Sunday, May 3, 2009

A Good Message.

Before I get too deep here, 2 quick things... 1) The before pictures of the house are posted and the after ones will come in a few weeks. 2) Andrew and I bought a puppy. We get to bring her home saturday and I'm sure pictures of her will go up quite fast. She's a bright, spunky, happy, cuddly Golden Doodle! We <3 her. K... on to the purpose of this post...

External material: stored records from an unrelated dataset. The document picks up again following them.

Co6TiSi6 (space group P6/mmm) by ML-r²SCAN -> elastic tensor component C33 481 GPa
Cu2Ge2AsP3 (space group C2) by ML-r²SCAN -> elastic tensor component C33 127 GPa
Ti6TlIn (space group I4/mmm) by ML-r²SCAN -> elastic tensor component C33 149 GPa
La2CrRh3P4 (space group P-4m2) by ML-r²SCAN -> elastic tensor component C33 226 GPa
AgPd2Y2 (space group P4/mbm) by ML-r²SCAN -> elastic tensor component C33 119 GPa
ZnAu2CoSc4 (space group R-3m) by ML-r²SCAN -> elastic tensor component C33 175 GPa
Rh2BiMnO8 (space group I4mm) by ML-r2SCAN+U -> elastic tensor component C33 405 GPa
Zn5FeN6 (space group C2/m) by ML-r²SCAN -> elastic tensor component C33 274 GPa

Task: estimate the ML-r2SCAN+rVV10 result for Ce2K3PuSe6 in C2/m, monoclinic.
Answer: effective mass of electrons 27.1 m_0

Task: estimate the ML-r2SCAN+rVV10 result for PH27C14N18O11 in P31c, trigonal.
Answer: ΔHf -0.42 eV atom⁻¹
{"formula": "(111) Sc1 Zn3 surface", "sg": "Pm3̄m, no. 221", "xc": "ML-r2SCAN", "*NH₃ adsorption energy ΔE from r2SCAN [eV]": -1.00}
{"formula": "(111̄) Br8 Ti5 surface", "sg": "C2/m, no. 12", "xc": "ML-RPBE", "H adsorption energy (RPBE) [eV]": 0.16}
glassy Si–La–O (27 at.% Si, 7.6 at.% La and 65.4 at.% O) by ML-DFT-r2SCAN (remark: a learned potential made the glass) -> formation energy -3.09 eV/atom
amorphous S88Mg12 oxide by ML-DFT-r2SCAN (remark: a learned potential made the glass) -> formation energy -2.09 eV/atom
glassy Si–Mg–O–N (33.8 at.% Si, 5.1 at.% Mg, 37.9 at.% O and 23.2 at.% N) by ML-DFT-r2SCAN (remark: a learned potential made the glass) -> formation energy -2.11 eV/atom
glassy AsSe (atomic ratio As:Se = 16:84) by ML-r2SCAN+D3 (remark: a learned potential made the glass) -> formation energy 0.05 eV/atom
amorphous S88Ti12 oxynitride with 40% N by ML-DFT-r2SCAN (remark: a learned potential made the glass) -> formation energy -1.43 eV/atom
glassy Si–La–Ta–O–N (17.2 at.% Si, 10.2 at.% La, 9.1 at.% Ta, 45 at.% O and 18.4 at.% N) by ML-DFT-r2SCAN (remark: a learned potential made the glass) -> formation energy -2.57 eV/atom
amorphous As29Te62S9 by ML-r2SCAN+D3 (remark: a learned potential made the glass) -> formation energy 0.10 eV/atom
glassy Al–Si–Y–O (13.9 at.% Al, 12.4 at.% Si, 11.3 at.% Y and 62.5 at.% O) by ML-DFT-r2SCAN (remark: a learned potential made the glass) -> formation energy -3.27 eV/atom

Values estimated by a neural network (not calculations).

* PbHfO3/Ba0.5Sr0.5ZrO3 heterojunction grown on LaInO3(001): an ML model of a dielectric-dependent hybrid + SOC (remark: this method failed a lab check) conduction band offset ΔE_c (positive if lower in PbHfO3) 1.0 eV
* NaTa0.25Sb0.75O3/Ba0.5Sr0.5Hf0.25Sn0.75O3 heterojunction grown on Sr0.5Pb0.5TiO3(001): an ML model of a dielectric-dependent hybrid + SOC (remark: this method failed a lab check) conduction band offset ΔE_c (positive if lower in NaTa0.25Sb0.75O3) 1.3 eV
* β-Al0.5In0.5GaO3/β-Ga2O3 on β-AlGaO3(010): an ML model of a dielectric-dependent hybrid + SOC (remark: this method failed a lab check) conduction band offset ΔE_c (positive if lower in β-Al0.5In0.5GaO3) 0.2 eV
* KNb0.5Sb0.5O3/Ba0.5Pb0.5ZrO3 heterojunction grown on BaZr0.75Sn0.25O3(001): an ML model of a dielectric-dependent hybrid + SOC (remark: this method failed a lab check) conduction band offset ΔE_c (positive if lower in KNb0.5Sb0.5O3) 1.3 eV
* PbHfO3/Ba0.5Sr0.5Zr0.5Sn0.5O3 on SrZrO3(001): an ML model of a dielectric-dependent hybrid + SOC (remark: this method failed a lab check) conduction band offset ΔE_c (positive if lower in PbHfO3) 1.9 eV
* β-Al0.5In0.5GaO3/β-Al0.5Ga1.5O3 on β-Al0.5In0.25Ga1.25O3(010): an ML model of a dielectric-dependent hybrid + SOC (remark: this method failed a lab check) conduction band offset ΔE_c (positive if lower in β-Al0.5In0.5GaO3) 0.5 eV
* β-Al0.5In0.5GaO3/β-(In0.125Ga0.875)2O3 heterojunction grown on β-Al0.75In0.25GaO3(−201): an ML model of a dielectric-dependent hybrid + SOC (remark: this method failed a lab check) conduction band offset ΔE_c (positive if lower in β-Al0.5In0.5GaO3) -0.2 eV
* CaHfO3/K0.5Ag0.5Ta0.75Sb0.25O3 heterojunction grown on K0.5Ag0.5Ta0.75Sb0.25O3(001): an ML model of a dielectric-dependent hybrid + SOC (remark: this method failed a lab check) conduction band offset ΔE_c (positive if lower in CaHfO3) -2.5 eV
* LaInO3/LaAl0.75Y0.25O3 heterojunction grown on KNb0.75Sb0.25O3(001): an ML model of a dielectric-dependent hybrid + SOC (remark: this method failed a lab check) conduction band offset ΔE_c (positive if lower in LaInO3) 1.1 eV
* BaSn0.5Ti0.5O3/LaScO3 heterojunction grown on K0.5Na0.5Nb0.5Sb0.5O3(001): an ML model of a dielectric-dependent hybrid + SOC (remark: this method failed a lab check) conduction band offset ΔE_c (positive if lower in BaSn0.5Ti0.5O3) 1.4 eV
* β-Al0.5In0.25Ga1.25O3/β-Al1.25In0.5Ga0.25O3 heterojunction grown on β-Al0.25Ga1.75O3(010): an ML model of a dielectric-dependent hybrid + SOC (remark: this method failed a lab check) conduction band offset ΔE_c (positive if lower in β-Al0.5In0.25Ga1.25O3) 0.2 eV
* SrHf0.25Sn0.75O3/SrZrO3 heterojunction grown on Ba0.5Pb0.5HfO3(001): an ML model of a dielectric-dependent hybrid + SOC (remark: this method failed a lab check) conduction band offset ΔE_c (positive if lower in SrHf0.25Sn0.75O3) 0.9 eV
Properties predicted by machine learning for possibly hypothetical materials (not first-principles results).

a-Ca0.6Zr0.26Al0.07Si0.07O1.36 by ML-r2SCAN+rVV10 (remark: a learned potential made the glass) => formation energy per atom (E_form) -3.35 eV atom⁻¹
V3Sn(110) [Pm-3n]/Al(100) [Fm-3m] by ML-r2SCAN+rVV10 (remark: this method failed a lab check) => separation work 4.60 J m-2
(11-21) Cu3Sb2Te surface in P-6m2 by ML-r2SCAN+rVV10 => vacuum work function 4.71 eV
LiNb3O8 in Cmcm, chlorine incorporated on the oxygen sublattice by ML-HSE06 (remark: further charges may be stable) => transition level ε(0/+) measured from the VBM 3.85 eV
Al0.1875Ga0.8125As/Hg0.4375Mg0.5625Te on InP(001) by ML-HSE06+SOC (remark: this method failed a lab check) => barrier height for holes going from Al0.1875Ga0.8125As to Hg0.4375Mg0.5625Te -0.09 eV
monolayer phosphorene on NiAl(110) by ML-r2SCAN+rVV10 with HSE06 band edges (remark: this method failed a lab check) => electron barrier height 0.46 eV
Mg2SnGeP4 in I-4 by ML-r2SCAN => effective mass (holes) 0.63 m_0
La4Mg9Ga6Ag6Pd12 in I4mm by ML-r2SCAN => predicted band gap Eg 0.00 eV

Output of a DFT surrogate for real and hypothetical materials (not first-principles results)

We ran ML-r2SCAN+rVV10 with HSE06 band edges on the P2O5(100)/BAs(110) heterojunction and found that its barrier height for electrons going from BAs to P2O5 is -0.03 eV.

# ML estimates for real and hypothetical materials (not simulated directly)

Sr5Dy2Ir [C2/m] | ML-DFT (PBEsol) | bulk modulus: 17.3 GPa
C10H8N2O7P2Sn3 [P-1] | ML-r2SCAN+rVV10 | bulk modulus: 18.8 GPa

Properties predicted by machine learning:

When Pt2Ir3Bi2 [P-1] is calculated with ML-r2SCAN meta-GGA, the interband contribution to ε_2 at 1 eV is 49.8.
When HfMnGe4 [F-43m] is calculated with ML-r2SCAN meta-GGA, the interband contribution to ε_2 at 1 eV is 50.9.
When CrAsF [Pc] is calculated with ML-r2SCAN+rVV10, the interband contribution to ε_2 at 1 eV is 11.6.
When PtSb8 [I4/mmm] is calculated with ML-r2SCAN meta-GGA, the interband contribution to ε_2 at 1 eV is 69.
When Sc4SnC2Ni [P-6m2] is calculated with ML-r2SCAN meta-GGA, the interband contribution to ε_2 at 1 eV is 21.2.
When CaAl2Au [R-3m] is calculated with ML-r2SCAN meta-GGA, the interband contribution to ε_2 at 1 eV is 27.2.
When ScMnSn2Ru [I4/mmm] is calculated with ML-r2SCAN meta-GGA, the interband contribution to ε_2 at 1 eV is 29.2.
We ran ML-r2SCAN meta-GGA on Y2Ni2Si2N [C2/m] and found that its interband contribution to ε_2 at 1 eV is 24.7.
We ran ML-r2SCAN meta-GGA on BaNiIn5 [P4/mmm] and found that its interband contribution to ε_2 at 1 eV is 47.1.
We ran ML-r2SCAN meta-GGA on ZrAuGe2 [P4/nmm] and found that its interband contribution to ε_2 at 1 eV is 40.1.
We ran ML-r2SCAN meta-GGA on Sr2MnPt3Si4 [P-4m2] and found that its interband contribution to ε_2 at 1 eV is 34.2.
We ran ML-r2SCAN meta-GGA on RuPd2Sc5 [I4/mmm] and found that its interband contribution to ε_2 at 1 eV is 31.4.
We ran ML-r2SCAN meta-GGA on Ru5SSb [I4/mmm] and found that its interband contribution to ε_2 at 1 eV is 41.2.
We ran ML-r2SCAN meta-GGA on Sc3Co2Ge7 [Cmmm] and found that its interband contribution to ε_2 at 1 eV is 28.2.
We ran ML-r2SCAN meta-GGA on AlNi8Te6Os2 [R-3m] and found that its interband contribution to ε_2 at 1 eV is 31.9.
When Ti6SiAs2 [P-62m] is calculated with ML-r2SCAN meta-GGA, the interband contribution to ε_2 at 1 eV is 44.7.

Output of a DFT surrogate for materials that may not exist

Calculations on Fe14AlGe in Cmmm with ML-DFT-r2SCAN yield a lowest plasma frequency of 4.30 eV.

With ML-DFT-r2SCAN, we obtain for NiIrFeNb in P4/mmm a lowest plasma frequency of 4.28 eV.

With ML-DFT-r2SCAN, we obtain for ordered Mg2PtGe0.5Si0.5 in P-6m2 a lowest plasma frequency of 1.60 eV.

With ML-DFT-r2SCAN, we obtain for HoPd5Si in P4/mmm a lowest plasma frequency of 3.71 eV.

Calculations on SnAgV6 in P-6m2 with ML-DFT-r2SCAN yield a lowest plasma frequency of 1.42 eV.

With ML-DFT-r2SCAN, we obtain for Ir3Cd8TaMg10 in P3m1 a lowest plasma frequency of 2.55 eV.

Calculations on Zn2CoTb in P-1 with ML-DFT-r2SCAN yield a lowest plasma frequency of 2.04 eV.

With ML-DFT-r2SCAN, we obtain for RhCu2Nb6Zr4 in Immm a lowest plasma frequency of 3.04 eV.

With ML-DFT-r2SCAN, we obtain for InMoCr2 in P4/mmm a lowest plasma frequency of 1.75 eV.

Calculations on Mn3Cr3Rh2F8 in P-1 with ML-DFT-r2SCAN yield a lowest plasma frequency of 0.04 eV.

With ML-DFT-r2SCAN, we obtain for Zn4SrLi2 in I4/mmm a lowest plasma frequency of 4.50 eV.

Calculations on Ga4Ge3 in I4/mmm with ML-DFT-r2SCAN yield a lowest plasma frequency of 7.07 eV.

With ML-DFT-r2SCAN, we obtain for ordered Sr0.25Ca1.75Ga2Ag3 in C2/m a lowest plasma frequency of 2.82 eV.

Calculations on Pt7YP2 in I4/mmm with ML-DFT-r2SCAN yield a lowest plasma frequency of 3.83 eV.

Calculations on Sc4AuN3 in P6_3/mmc with ML-DFT-r2SCAN yield a lowest plasma frequency of 1.77 eV.

Calculations on HoTiMo2 in P4/mmm with ML-DFT-r2SCAN yield a lowest plasma frequency of 4.64 eV.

I liked church very much today. The entire sermon was about endurance, but there was one snipet in particular that really struck me. He started talking about not looking back at the past, but always looking forward. How, when you're running a race, if you look back, you'll stumble and fall. You're not meant to run looking backwards, you're meant to run looking forward... striving for the finish line. He then went on to give a list of examples, but what it came down to is this. That's me. It's totally me. I spend so much time in heartache over where I used to be. Not in all ways, but spiritually. Whenever I find myself longing to be close to God again, I find myself thinking "well, I was close to God in Ocean City, but not now." Or, "I was close to God that summer I transferred colleges, but not now." And then, I get stuck. I get stuck reminiscing about how things used to be. About who I used to be. About how devoted I was, and about how devoted I'm not. And then I just give up. I decide that I'm just not that girl anymore and that I just can't be close to God anymore, but that's crap. I can't help but think of that song from Rent. No day but today. I don't need to sit around sulking about how I used to be spiritually. I just need to get up and do it. I need to show up to church every sunday. I need to open my Bible. I need to pray. I need to AT LEAST think about God. I rarely even consider Him anymore. It's sad really. But it doesn't need to be sad. I can have that relationship any day I want it. God doesn't live ONLY in Ocean City 04. God doesn't live ONLY in the summer of 05. God lives right here right now in Fairlawn Ohio in May of 09.